Stephan Legault, program director with the Yellowstone to Yukon Conservation Initiative (Y2Y), says the town made the right decision.
"The extraordinary pressure to build and develop in the valley feels like it has eased off a little bit," he said.
"So, it's a pretty good day in the Bow Valley and we're really hoping that both the town and the province will continue with this positive momentum."
The developers were required to include a wildlife corridor in their proposed plans.
Y2Y argued the wildlife corridor provided for the developments was situated in an area too steep to be useful for the animals.
QuantumPlace Developments — the company behind the project — contended the corridor was appropriately planned.

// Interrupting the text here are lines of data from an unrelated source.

# Approximate values from a learned model for materials that may not exist (not calculations)

With ML-r²SCAN+U+rVV10, we obtain for Ga2FeAs3O11 (Pm) an estimated bandgap of 2.16 eV. Calculations on InPdRu₂O₆ (P2₁/c) with ML-r2SCAN yield an estimated bandgap of 0.00 eV. With an ML model of a learned potential, we obtain for amorphous Ga27Se4S69 a mass density ρ_m of 2.82 g/cm3. With ML-r2SCAN, we obtain for amorphous Sr78Si11La11 oxide (remark: a learned potential made the glass) a formation energy per atom (ΔE_f) of -2.98 eV atom⁻¹. With ML-HSE06, we obtain for Sn₂BaN₂ (Pnma) a heat of formation of -0.22 eV atom⁻¹. With ML-r²SCAN with HSE06 band edges, we obtain for substitutional Ti on the Fe site in Fe₂O₃ (Pbcn) (remark: further charges may be stable) a trap level E_t − E_v (+/0) of 2.82 eV. Calculations on CoS₂O₈ (I4/mmm) with ML-r²SCAN+U yield a m_e* of 7.8 m_e. Calculations on Ti₈Tc₃Si₅ (Pm-3m) with ML-PBEsol yield an electrical resistivity at 300 K of 96 μΩ-cm.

The point defect Nb_Mo in rhombohedral La2Mo2O9 (No. 166) was studied in ML-hybrid DFT (HSE06) (remark: further charges may be stable), where its charge-state transition level (0/-1) referenced to the VBM equals 0.96 eV.

Within ML-r2SCAN+rVV10, I4/mcm CuAl2 (101)/Pnma BaI2 (101) (remark: this method failed a lab check) is found to have an ideal work of separation of 0.40 J/m^2.

Within ML-DFT (r2SCAN), a (1 0 0)-oriented surface of orthorhombic La3BiO4Se3 (No. 38) is found to have a surface formation energy of 0.67 J/m^2.

Within ML-r2SCAN+rVV10 with HSE06 band edges, P6_3/mmc Zr2N2S (0001) with a Pm-3m PrCd (111) overlayer (remark: this method failed a lab check; 4f levels left out) is found to have an n-type Schottky barrier of -0.19 eV.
Approximate values from a learned model for known or invented materials (not calculations):

[ML-r²SCAN+rVV10] Ge2O7Pb2Rb2 (space group P-3m1): bulk modulus K = 46.4 GPa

Properties predicted by machine learning

hexagonal Zr(10-10)/cubic Mg2Ge(111) by ML-r²SCAN+rVV10 with HSE06 band edges (remark: this method failed a lab check) → n-type barrier height 0.02 eV
cubic YSe(100)/hexagonal InGaO3(11-20) by ML-r²SCAN+rVV10 with HSE06 band edges (remark: this method failed a lab check) → n-type barrier height -0.32 eV
trigonal NiTe2(0001)/GaSe(0001) [P6_3/mmc] by ML-r²SCAN+rVV10 with HSE06 band edges (remark: this method failed a lab check) → n-type barrier height 0.92 eV
tetragonal MnAl(201)/trigonal La2O3(0001) by ML-r²SCAN+rVV10 with HSE06 band edges (remark: this method failed a lab check) → n-type barrier height 1.42 eV
P42/mnm CrO2(101) on P-3m1 BaMg2Sb2(0001) by ML-r²SCAN+rVV10 with HSE06 band edges (remark: this method failed a lab check) → n-type barrier height 1.18 eV
hexagonal Ti(0001)/orthorhombic Ba2ZnBi2(011) by ML-r²SCAN+rVV10 with HSE06 band edges (remark: this method failed a lab check) → n-type barrier height 0.12 eV
Pm-3m LuPd(111) on P-3m1 CaMg2Bi2(0001) by ML-r²SCAN+rVV10 with HSE06 band edges (remark: this method failed a lab check) → n-type barrier height 0.61 eV
fcc Al(110)/monoclinic SrBi2O4(100) by ML-r²SCAN+rVV10 with HSE06 band edges (remark: this method failed a lab check) → n-type barrier height 0.53 eV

| formula | symmetry | system | method | remark | result |
|---|---|---|---|---|---|
| Li2Ir | P-3m1 | (10-11) surface | ML-r2SCAN | - | vacuum work function 2.9 eV |
| P63/mmc AuSn(0001) on I41/amd ScPO4(110) | - | - | ML-r2SCAN+rVV10 with HSE06 band edges | this method failed a lab check | E_c − E_F at the interface 1.8 eV |
| junction between In0.6875Ga0.3125As and In0.125Al0.3125Ga0.5625As0.8125P0.1875 grown on InP(110) | - | - | ML-HSE06 + SOC | this method failed a lab check | conduction band offset ΔE_c (positive if lower in In0.6875Ga0.3125As) 0.4 eV |
| tetragonal VOF3 | No. 76 | - | ML-r2SCAN | - | estimated energy gap 3.6 eV |
| Au in Ru at 400 K | - | - | ML-r2SCAN | - | free energy of grain boundary segregation -0.7 eV |
| BaLaY3Si3O13 | P-1 | Al on Si's site | ML-r2SCAN with HSE06 band edges | further charges may be stable | (0/-) thermodynamic transition level above the valence band edge 1.1 eV |
| monoclinic Cs3K4LiO8 | No. 12 | - | ML-r2SCAN | - | static k value 10 |
| rhombohedral Zr5Sn2C3 | No. 166 | vacancy-mediated zirconium self-diffusion, path: the easiest | ML-r2SCAN on a learned potential's paths | - | migration energy 3.3 eV |
| amorphous La0.72Te0.15Nb0.08Ti0.05O1.68 | - | - | ML-r2SCAN with HSE06's shift | a learned potential made the glass; this method failed a lab check | estimated Tauc band gap 4.1 eV |
| trigonal Li3GdAs2 | No. 164 | - | ML-r2SCAN | - | m_e* 0.4 mₑ |
| TiMo on a-ZrO2 | - | - | ML-r2SCAN | a learned potential made the glass; this method failed a lab check | effective work function (EWF) 3.8 eV |
| Mo2N on AlGaN2(0001) | - | - | ML-r2SCAN | - | energy per unit interface area 1.3 J/m² |
| monoclinic Y3CuMg3 | No. 12 | (20-1) slab | an ML model of the study of adsorption in HSE06+D4 (starting from r2SCAN+rVV10's structures) | - | H adsorption energy (HSE06+D4) -1.0 eV |
| cubic ZnFe3N4 | No. 215 | - | ML-r2SCAN, from the Fermi surface | - | mean plasma frequency 2.0 eV |
| triclinic C10H16N2O8Pd | No. 1 | - | ML-r2SCAN+rVV10 | - | m_e* 12 mₑ |
| Ca6Ge8SbO24 | P-1 | - | ML-HSE06 | - | optical permittivity ε_opt 3.6 |
| Sn | I41/amd | dilute Mo solute | ML-r2SCAN | - | enthalpy of dissolution of the solute from its elemental form 2.2 eV |
| Y5IrPd4 | P4/mmm | (102) surface | ML-r2SCAN | - | vacuum work function 3.2 eV |
| TlErS2(0001)/rhombohedral BaTiO3(11-20) interface | - | - | ML-r2SCAN+rVV10 with HSE06 band edges | 4f levels left out | valence band offset ΔE_v (positive if lower in BaTiO3) 3.0 eV |
| monoclinic Ra3LaO4 | No. 12 | - | ML-r2SCAN | - | shear elastic modulus 37 GPa |
| Zn3Rh4 | R-3 | (3-2-12) surface | ML-r2SCAN+rVV10 | - | vacuum work function 4.9 eV |
| triclinic Y4MgCr3O12 | No. 2 | - | ML-PBEsol+U | - | optical permittivity ε_opt 6.2 |
| InTaO4(010) (wolframite structure)/TiAl(101) interface | - | - | ML-r2SCAN+rVV10 with HSE06 band edges | - | E_c − E_F at the interface 1.1 eV |
| cubic Mn4AlIr14RuPt2 | No. 216 | - | ML-r2SCAN | - | bulk elastic modulus 288 GPa |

ML estimates (not first-principles results)

[ML-r²SCAN+rVV10] PbGe2Te4 (space group C2/m, monoclinic), (20-1) slab: E_surf = 0.24 J/m^2
[ML-r²SCAN+rVV10 with HSE06 band edges] rhombohedral bismuth triiodide (0001) deposited on tetragonal AlInAs2(100) [zincblende (110)]: VBO (BiI3 − AlInAs2) = -1.61 eV
[ML-r²SCAN+rVV10] 1L platinum disulfide in contact with aluminum(110): unrelaxed separation energy per unit area = 1.01 J/m^2
[ML-DFT-r2SCAN] ScMgHgCuTe4 (space group I-4, tetragonal): r2SCAN-calculated ε_inf = 8.4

Surrogate-model predictions for real and hypothetical materials (not first-principles results)

- La5In3AsRh3(110) slab (I4/mcm): ML-r²SCAN+rVV10 work function 3.1 eV
- fluorite calcium fluoride (111) on top of rhombohedral Bi2Te2Se(0001): ML-r²SCAN+rVV10 with HSE06 band edges valence offset (film less substrate) -4.3 eV
- BaSb2O4 (C2/m): ML-r²SCAN+rVV10 hole mass 1.9 m_e
- LaAs3Ge3Te3S9 (Cc): ML-r2SCAN mean lattice thermal conductivity with one isotope of each element at 300 K by the Boltzmann equation in r2SCAN 0.5 W/(m K)
- amorphous GaBOxNy (Ga:B = 58:42, O:N = 89:11): ML-r2SCAN (remark: a learned potential made the glass) static dielectric constant 8
- hafnium carbide (110) with a rhodium(111) overlayer: ML-r²SCAN+rVV10 (remark: this method failed a lab check) work of separation 5.1 J/m²
- In4Al3CrO12 (Im-3m): ML-r²SCAN, quasi-harmonic to first order mean linear thermal expansion at 300 K by r2SCAN 8 10⁻⁶/K
- Ta8Sr20O39 (Pmma): ML-r2SCAN predicted band gap 0.0 eV
- Ag16In9Sc3Mg4 (Fm-3m): ML-r2SCAN plasma frequency 4.3 eV
- C20H14ClNO4 (R3m): ML-HSE06 predicted band gap 3.6 eV
- Li12Ac2Ga4Sb7P3 (P-1): ML-HSE06 predicted band gap 1.0 eV
- Sn2AgSr(101) slab (Cmcm): ML-r2SCAN surface energy 0.6 J/m2
- WNi2V3RbO13 (C2/m), migration of the O vacancy, ion charge: -2, path: the easiest: ML-r²SCAN on a learned potential's paths migration barrier 0.9 eV
- Nb4SrO6 (P4/mmm), neutral Sr vacancy defect (v_Sr), in the strontium-rich limit: ML-r2SCAN formation energy 3.0 eV
- ZnRaBaTeO6 (Cc): ML-G0W0 with spin-orbit coupling predicted band gap 3.4 eV
- lithium tantalate (11−20) with a lead(001) overlayer: ML-r²SCAN+rVV10 (remark: this method failed a lab check) work of separation 0.4 J/m²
Neural-network predictions for materials that may not exist (not simulated directly).

At the ML-DFT-r2SCAN level, the ScRu/6H-SiC(0001̄) interface shows an interface energy of 1.1 J/m².
According to ML-DFT-r2SCAN, the ZrNi₃/Cd₂SeTe(001) interface has an interface energy of 0.7 J/m².
According to ML-DFT-r2SCAN, the Gd₃Si₅/β-Ga₂O₃(100) interface has an interface energy of -2.9 J/m².
According to ML-DFT-r2SCAN, the Ta₅As₄/CdS(0001) interface has an interface energy of 0.4 J/m².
Approximate values from a learned model for possibly hypothetical materials

At the ML-r2SCAN level, non-crystalline Si0.74Sr0.19La0.07O1.775 (remark: a learned potential made the glass) shows a formation energy of -3.06 eV per atom.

ML-r2SCAN+rVV10 predicts that fcc Au(100)/tetragonal TaAs(001) (remark: this method failed a lab check) has an ideal work of separation of 4.05 J/m².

Estimates from a network trained on simulations for possibly hypothetical materials

crystal	functional	unrelaxed work of adhesion [J/m2]
monolayer GeS on Cr(110)	ML-r2SCAN+rVV10	4.61
1L MoSSe (Se side down) on a Nb2CS2 electrode	ML-r2SCAN+rVV10	0.36
monolayer PdS2 on NbS2	ML-r2SCAN+rVV10	0.31
1L WSi2N4 on a NiSi2(111) electrode	ML-r2SCAN+rVV10	0.32
1L PtS2 on a RuO2(110) electrode	ML-r2SCAN+rVV10	0.42
monolayer ZrNCl on WSi2(110)	ML-r2SCAN+rVV10	0.38
1L WSSe (S side down) on an Ir(100) electrode	ML-r2SCAN+rVV10	1.65
1L WSSe (S side down) on a Pd(100) electrode	ML-r2SCAN+rVV10	1.50
1L PtTe2 on a Zn(0001) electrode	ML-r2SCAN+rVV10	0.58
1L BiOCl on an Al(111) electrode	ML-r2SCAN+rVV10	0.26
1L InSe on a Cr(100) electrode	ML-r2SCAN+rVV10	5.02
1L GeSe on a HfSiS electrode	ML-r2SCAN+rVV10	0.36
According to an ML model of the study of adsorption in HSE06 (starting from r2SCAN's structures), the (0001) face of yttrium bismuth oxide Y3BiO6 (R-3m) has an adsorption energy E_ads of CO calculated with the HSE06 hybrid functional of -0.48 eV.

# A fitted model's guesses for real and hypothetical materials

ML-DFT-r2SCAN run on Ba₂P₂O₇ (C2/m, monoclinic) finished: hole effective mass = 2.99 m_0
ML-r2SCAN+rVV10 run on TaPNCl7 (P21/c) finished: hole effective mass = 12.5 m_0
ML-r2SCAN+rVV10 run on NaSrLiS₂ (P3m1, trigonal) finished: hole effective mass = 1.45 m_0
ML-DFT-r2SCAN run on ordered Sr₂I₀.₂₅Cl₀.₇₅N (Pm, monoclinic) finished: hole effective mass = 16.3 m_0
ML-DFT-r2SCAN run on ordered BaHf₀.₅Zr₁.₅BiBrO₆ (P2₁, monoclinic) finished: hole effective mass = 3.4 m_0
ML-r2SCAN+U run on Bi₃CrO₆ (Cmc2₁, orthorhombic) finished: hole effective mass = 5.2 m_0
ML-DFT-r2SCAN run on ZnBe₂O₃ (I4̄m2, tetragonal) finished: hole effective mass = 1.53 m_0
ML-r2SCAN+rVV10 run on C8H6I2FeN2 (C2/m) finished: hole effective mass = 13.2 m_0
ML-DFT-r2SCAN run on Na₂PbUO₆ (R3, rhombohedral) finished: hole effective mass = 3.17 m_0
ML-DFT-r2SCAN run on HgCrGa₄S₈ (P4̄, tetragonal) finished: hole effective mass = 8.8 m_0
ML-r2SCAN+rVV10 run on NH4Eu(SO4)2 (P21/c) finished: hole effective mass = 16.9 m_0
ML-DFT-r2SCAN run on double perovskite Sr₂MgUO₆ finished: hole effective mass = 3.4 m_0
ML-r2SCAN+rVV10 run on C16H22O2 (P-1) finished: hole effective mass = 7.3 m_0
ML-r2SCAN+rVV10 run on Ca₂MgSi₂O₇ (P4̄2₁m, tetragonal) finished: hole effective mass = 4.5 m_0
ML-r2SCAN+U run on Li6Mn2O5F3 (Cc) finished: hole effective mass = 11.4 m_0
ML-DFT-r2SCAN run on Ba₇MgZn₂P₄F₁₆ (P1̄, triclinic) finished: hole effective mass = 2.30 m_0
ML-r2SCAN+rVV10 run on Tl2YAuBr6 (Cc) finished: hole effective mass = 2.20 m_0
ML-r2SCAN+rVV10 run on MnFePo2 (Pccm) finished: hole effective mass = 1.14 m_0
ML-DFT-r2SCAN run on Sr₂Zn(PO₄)₂·2H₂O (P1̄, triclinic) finished: hole effective mass = 5.7 m_0
ML-DFT-r2SCAN run on CaY₂PdO₆ (P2₁/c, monoclinic) finished: hole effective mass = 2.79 m_0
ML-DFT-r2SCAN run on CrHf₇O₁₆ (P1, triclinic) finished: hole effective mass = 7.7 m_0
ML-r2SCAN+rVV10 run on CsNpSe₂ (P6₃/mmc, hexagonal) finished: hole effective mass = 0.93 m_0
an ML model of a calculation of effective masses (r2SCAN on HSE06's structure, without spin-orbit coupling) run on Li₂GeF₆ (P3̄m1, trigonal) finished: average hole effective mass = 8.3 m_0
ML-r2SCAN+rVV10 run on SF6 (P-3m1) finished: hole effective mass = 15.5 m_0
ML-DFT-r2SCAN run on KBePO₄ (I4̄, tetragonal) finished: hole effective mass = 5.7 m_0
ML-r2SCAN+rVV10 run on LaBiSnS₅ (Pnnm, orthorhombic) finished: hole effective mass = 1.05 m_0
ML-r2SCAN+rVV10 run on TbNbO₄ (P4̄m2, tetragonal) finished: hole effective mass = 2.53 m_0
ML-DFT-r2SCAN run on Zn₈(NH₂)₈ClF₇ (P1, triclinic) finished: hole effective mass = 5.2 m_0
ML-r2SCAN+U run on CaSc3NiCoO8 (Pm) finished: hole effective mass = 5.2 m_0
ML-DFT-r2SCAN run on Na₂Pb(SeO₄)₂·4H₂O (P2₁/c, monoclinic) finished: hole effective mass = 5.5 m_0
ML-r2SCAN+rVV10 run on (NH₄)₂TiCl₆ (Fm3̄m, cubic) finished: hole effective mass = 2.09 m_0
ML-r2SCAN+U run on Ca₃B₇O₁₃Cl (F4̄3c, cubic) finished: hole effective mass = 10.3 m_0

The developer has put a second proposal, Smith Creek, on hold while the province reviews the wildlife corridor application and takes into account public input about the proposal.
Legault says he now wants the province to step in and conduct a wider-scale cumulative impact assessment.
"This is an opportunity for residents of the Bow Valley to reflect on our future," Legault said in a release.
"Y2Y is not opposed to development in the Bow Valley. Our issue with Resort Centre and Smith Creek is due to their scale. Scientists tell us that we could already be close to, if not past, an ecological threshold for long-term animal movement in the Bow Valley. Council listened to concerns raised by scientists and the community. We're proud of them."
4,200 additional units
Adam Linnard, program associate for Y2Y, said the situation in Canmore shows how people and nature can co-exist.
"The Bow Valley is one of the most heavily developed valleys in North America where animals like grizzly bears, cougars, wolves and elk live successfully side-by-side with people," he said in a release.
There are already about 1,350 units on Three Sisters, with a population of around 3,000.
Originally approved by the province in 1992, the proposed new development would have added about 4,200 units, effectively tripling the area's population to around 9,000.